I decide the best thing to do is turn the power off for the whole house. I run into the garage in search of the electrical panel. I flip the light switch, and it remained pitch black. The bulbs were burned out. I turn on the flashlight on my phone and take my first step into the garage. OUCH!!! Every step hurt like crazy but I was on a mission to get that darn alarm turned off. I turn all the power off for the house. The alarm did not stop. It had a battery backup. I run back, barefoot, into the house in search of the alarm’s back up battery. Meanwhile, I see neighbors starting to gather in the driveway. Ugh, the battery is in a metal box that needs a screw driver to open, so back in the garage to find one. FINALLY, the alarm is off!

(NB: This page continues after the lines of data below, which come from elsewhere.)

Relaxed structures from a DFT study of these cases:
- an O vacancy with added Cl near the interface of amorphous SiO2 on amorphous InGaZnO4 (model 2)
- an O vacancy near the interface of amorphous SiO2 on amorphous InGaZnO4 (model 2)

They can include metastable forms and reference structures, such as a clean host or a free molecule. Learned potentials proposed many of the starting structures, and made any amorphous part.

A periodic cell (ClGa20In20O149Si35Zn20, charge +1), relaxed in r2SCAN:
245
Lattice="11 0 0 0 11 0 0 0 26.7144" pbc="T T T"
O 1.398 6.945 0.045
In 0.077 9.048 0.044
O 6.92 1.282 0.121
In 8.641 6.19 0.097
O 3.424 9.104 0.135
Zn 8.9 0.955 0.211
Zn 10.49 3.375 0.539
Cl 6.687 4.152 0.547
O 6.792 7.078 0.775
O 6.927 9.635 1.021
O 9.799 10.459 1.045
Ga 2.536 10.562 1.133
O 9.874 7.653 1.172
Zn 2.792 7.641 1.34
Zn 2.204 2.647 1.644
Zn 6.119 0.321 1.672
O 9.335 2.299 1.706
Zn 0.163 6.154 1.652
O 4.074 6.288 1.731
O 1.437 9.165 1.831
O 0.794 4.121 1.89
O 4.221 10.993 1.869
O 9.068 5.287 2.042
O 1.579 0.903 2.107
In 8.631 9.159 2.302
Zn 10.51 0.763 2.46
In 5.85 6.697 2.618
In 7.987 3.42 2.823
O 3.429 3.362 2.88
O 1.502 6.751 2.938
O 6.547 1.899 3.238
In 3.004 5.329 3.302
O 7.584 7.681 3.47
Ga 4.461 10.202 3.547
O 8.899 10.82 3.56
O 6.864 5.103 3.681
Ga 1.501 8.499 3.668
O 3.435 8.708 3.728
O 6.297 10.224 3.728
Ga 8.71 6.064 3.768
Zn 4.724 2.395 3.931
In 0.221 3.695 3.865
Zn 1.878 0.803 4.212
O 0.16 1.692 4.203
O 9.281 4.135 4.432
O 4.546 6.339 4.441
O 3.806 0.646 4.499
Ga 7.301 0.653 4.511
O 10.075 6.905 4.596
O 0.864 10.012 4.597
O 1.653 4.684 5.087
Zn 6.91 8.689 5.137
Zn 10.061 0.141 5.153
Ga 5.807 5.177 5.334
O 4.583 3.695 5.463
Ga 3.701 7.77 5.479
O 8.619 1.442 5.605
O 1.768 7.794 5.565
O 5.028 9.077 5.923
O 8.287 9.65 6.128
O 6.178 0.996 6.213
Ga 2.836 3.643 6.158
In 0.215 6.395 6.226
O 6.666 6.78 6.153
O 2.41 1.835 6.316
O 7.066 4.244 6.419
In 4.27 0.151 6.53
In 9.089 3.299 6.463
Ga 1.074 9.517 6.462
O 10.991 0.034 6.903
O 3.973 6.733 7.031
O 9.55 5.322 7.201
Zn 7.89 0.429 7.312
Zn 6.213 2.706 7.305
Ga 7.746 5.837 7.348
O 2.684 9.911 7.254
Ga 0.921 1.518 7.43
O 10.957 3.079 7.421
Zn 5.57 7.8 7.489
O 10.866 8.372 7.475
Ga 9.039 8.88 7.602
O 2.888 4.162 7.901
O 8.084 2.289 8.14
O 1.079 6.112 8.216
Ga 2.988 6.008 8.377
O 8.202 7.442 8.377
O 4.431 0.651 8.591
Zn 0.059 4.503 8.773
O 8.376 10.166 8.806
Zn 3.359 2.535 8.876
O 5.433 3.079 9.014
O 5.421 8.788 9.047
O 1.69 1.452 9.101
O 7.199 5.266 9.076
In 3.535 9.748 9.178
Ga 0.666 7.855 9.256
O 2.58 7.778 9.545
Ga 8.605 2.71 9.846
O 4.198 5.803 9.806
Ga 8.723 6.189 9.832
Ga 5.663 4.668 9.93
O 0.507 9.61 10.046
Zn 9.824 10.59 10.063
O 9.977 1.525 10.165
O 9.486 4.394 10.186
O 10.333 7.09 10.245
In 7.023 8.955 10.325
In 5.275 1.357 10.452
Ga 0.706 2.001 10.53
O 3.7 2.677 10.844
O 1.038 3.839 10.799
O 7.355 2.157 11.116
Ga 3.72 7.106 11.137
O 3.498 10.626 11.066
O 7.886 7.133 11.193
O 6.092 10.639 11.329
O 8.722 9.75 11.544
Ga 2.731 3.938 11.654
O 5.914 4.755 11.759
In 1.576 10.137 11.754
Zn 10.565 4.672 11.943
O 5.322 7.892 11.869
O 0.924 1.126 12.114
O 2.997 5.701 12.226
In 9.661 7.961 12.268
O 2.72 8.287 12.271
In 7.621 0.401 12.481
Zn 6.931 3.403 12.682
In 6.698 6.425 12.788
In 4.403 9.668 12.77
O 10.783 6.311 12.85
Zn 1.479 7.044 13.141
O 0.307 9.084 13.294
O 2.583 3.43 13.42
O 6.191 1.857 13.503
O 8.089 4.747 13.538
O 10.347 3.475 13.624
O 8.17 7.594 13.846
O 2.45 10.498 13.811
O 9.003 0.746 13.865
In 0.956 2.111 13.916
O 5.625 10.496 14.198
In 3.485 5.071 14.258
O 5.287 6.224 14.419
Si 1.141 9.859 14.49
Si 9.178 4.111 14.591
Si 5.626 1.01 14.778
O 0.18 0.078 15.016
O 2.167 6.495 15.025
Si 9.536 0.002 15.164
O 4.169 1.554 15.246
O 8.968 9.516 15.349
Si 8.164 8.128 15.373
O 8.307 3.046 15.454
O 4.015 8.229 15.619
Si 5.301 7.245 15.717
O 1.655 2.488 15.754
O 9.851 5.042 15.757
O 6.594 8.171 15.801
O 1.428 8.901 15.752
Si 2.506 7.738 16.02
O 6.612 1.165 16.069
Si 3.179 2.426 16.161
O 3.881 4.004 16.174
O 9.205 0.808 16.517
Si 7.997 1.877 16.52
O 8.853 7.256 16.526
O 5.112 6.234 16.97
Si 9.391 5.851 17.087
Si 4.667 4.757 17.442
O 2.508 7.398 17.584
O 3.194 1.96 17.695
O 5.932 3.888 17.853
O 8.236 5.085 17.922
O 7.99 2.439 18.035
O 10.555 6.172 18.162
O 0.751 0.81 18.378
Si 7.402 3.85 18.534
O 3.683 4.834 18.694
Si 2.031 1.773 18.796
Si 2.548 7.894 19.121
O 9.824 9.787 19.205
O 1.433 3.194 19.279
O 2.92 9.457 19.259
Si 10.828 0.06 19.499
Si 10.849 6.554 19.713
O 1.12 7.538 19.763
O 2.874 1.041 19.982
O 3.636 7.085 19.983
O 7.342 3.913 20.147
Si 3.814 5.5 20.172
O 9.902 1.158 20.277
O 9.686 7.442 20.437
Si 2.518 10.527 20.418
O 0.133 5.158 20.511
Si 9.273 9.006 20.566
O 0.922 10.473 20.556
Si 1.279 4.015 20.665
O 5.274 5.36 20.796
O 2.669 4.773 21.049
O 7.686 9.039 20.956
Si 6.458 4.459 21.393
Si 9.327 0.632 21.706
O 7.702 0.551 21.798
O 0.989 2.892 21.798
O 9.788 10.03 21.783
O 3.178 10.19 21.825
O 5.723 3.228 22.152
Si 7.24 10.02 22.201
O 7.331 5.345 22.4
O 5.667 9.785 22.376
O 9.927 1.596 22.853
Si 4.313 10.459 22.912
O 4.628 1.025 23.122
Si 0.376 2.265 23.141
Si 5.101 2.514 23.427
O 9.721 5.143 23.414
O 8.688 7.471 23.358
Si 8.291 5.907 23.571
O 7.91 9.854 23.691
O 1.218 1.137 23.978
O 3.777 3.247 24.075
O 0.402 3.443 24.24
O 3.775 9.83 24.294
O 1.087 5.941 24.365
Si 8.872 8.732 24.36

Next thing I know, I am outside assuring the neighbors that all is well. Turns out the alarm is not monitored and it wasn’t the first time it has gone off. One of the neighbors told me they hoped the new owners would remove it.

By this time, the adrenaline is wearing off and I remember my feet are hurting. Remember all this has happened with me being barefoot since I was asked to remove my shoes.

I opened the garage door before I left to see what was all over the floor. I had no idea that my client had a hobby of doing something with metal. The whole garage floor was covered with metal shavings which as you can imagine are quite sharp.

This would have made one amazing video on Tik Tok had somebody recorded it.

How much do updates really add in value?

I often run across articles in the news about what specific updates give the most return for the money spent.

While I appreciate that somebody took the time to research this, I sort of roll my eyes as I read them.

For example, if your house is a hot mess but you put a brand new garage door on, trust me, your house didn’t grow in value by 87% of the cost of that new garage door.

Why doesn’t it work that way? Well, because the buyer is looking at the whole house, not each individual feature.

A few weeks ago I showed a house that looked absolutely fabulous online. The kitchen and flooring were brand new. It was a total WOW house…..online.

When I pulled in the driveway, I wasn’t sure I was at the same house. I had to check the address!

The exterior of the place was very rough. The original windows had peeling paint and cracked window glazing. The driveway was cracked up and probably hadn’t been recoated since the 80s.

It didn’t get better once I got inside. The lockbox was on the backdoor. The addition on the back that I had to walk through had 1970s paneling that clearly had water damage under that fresh coat of paint. The basement was pretty much lipstick on the world’s ugliest pig.

But oh that kitchen!!!!

Here is the thing. The buyer who sees that kitchen and is willing to pay the seller back for their investment is expecting the rest of the house to be equally as nice. The buyer who doesn’t mind the condition of the rest of the house isn’t going to want to reimburse the seller for that gorgeous kitchen.

I see that all the time having shown houses like this for the past 19 years.

For this house, the seller didn’t really get much of a return. I think they might have sold for almost as much had they not done the kitchen at all. It would have been wiser to have taken the money spent on the kitchen and spread it evenly across the whole house, rather than put all their eggs in that one basket.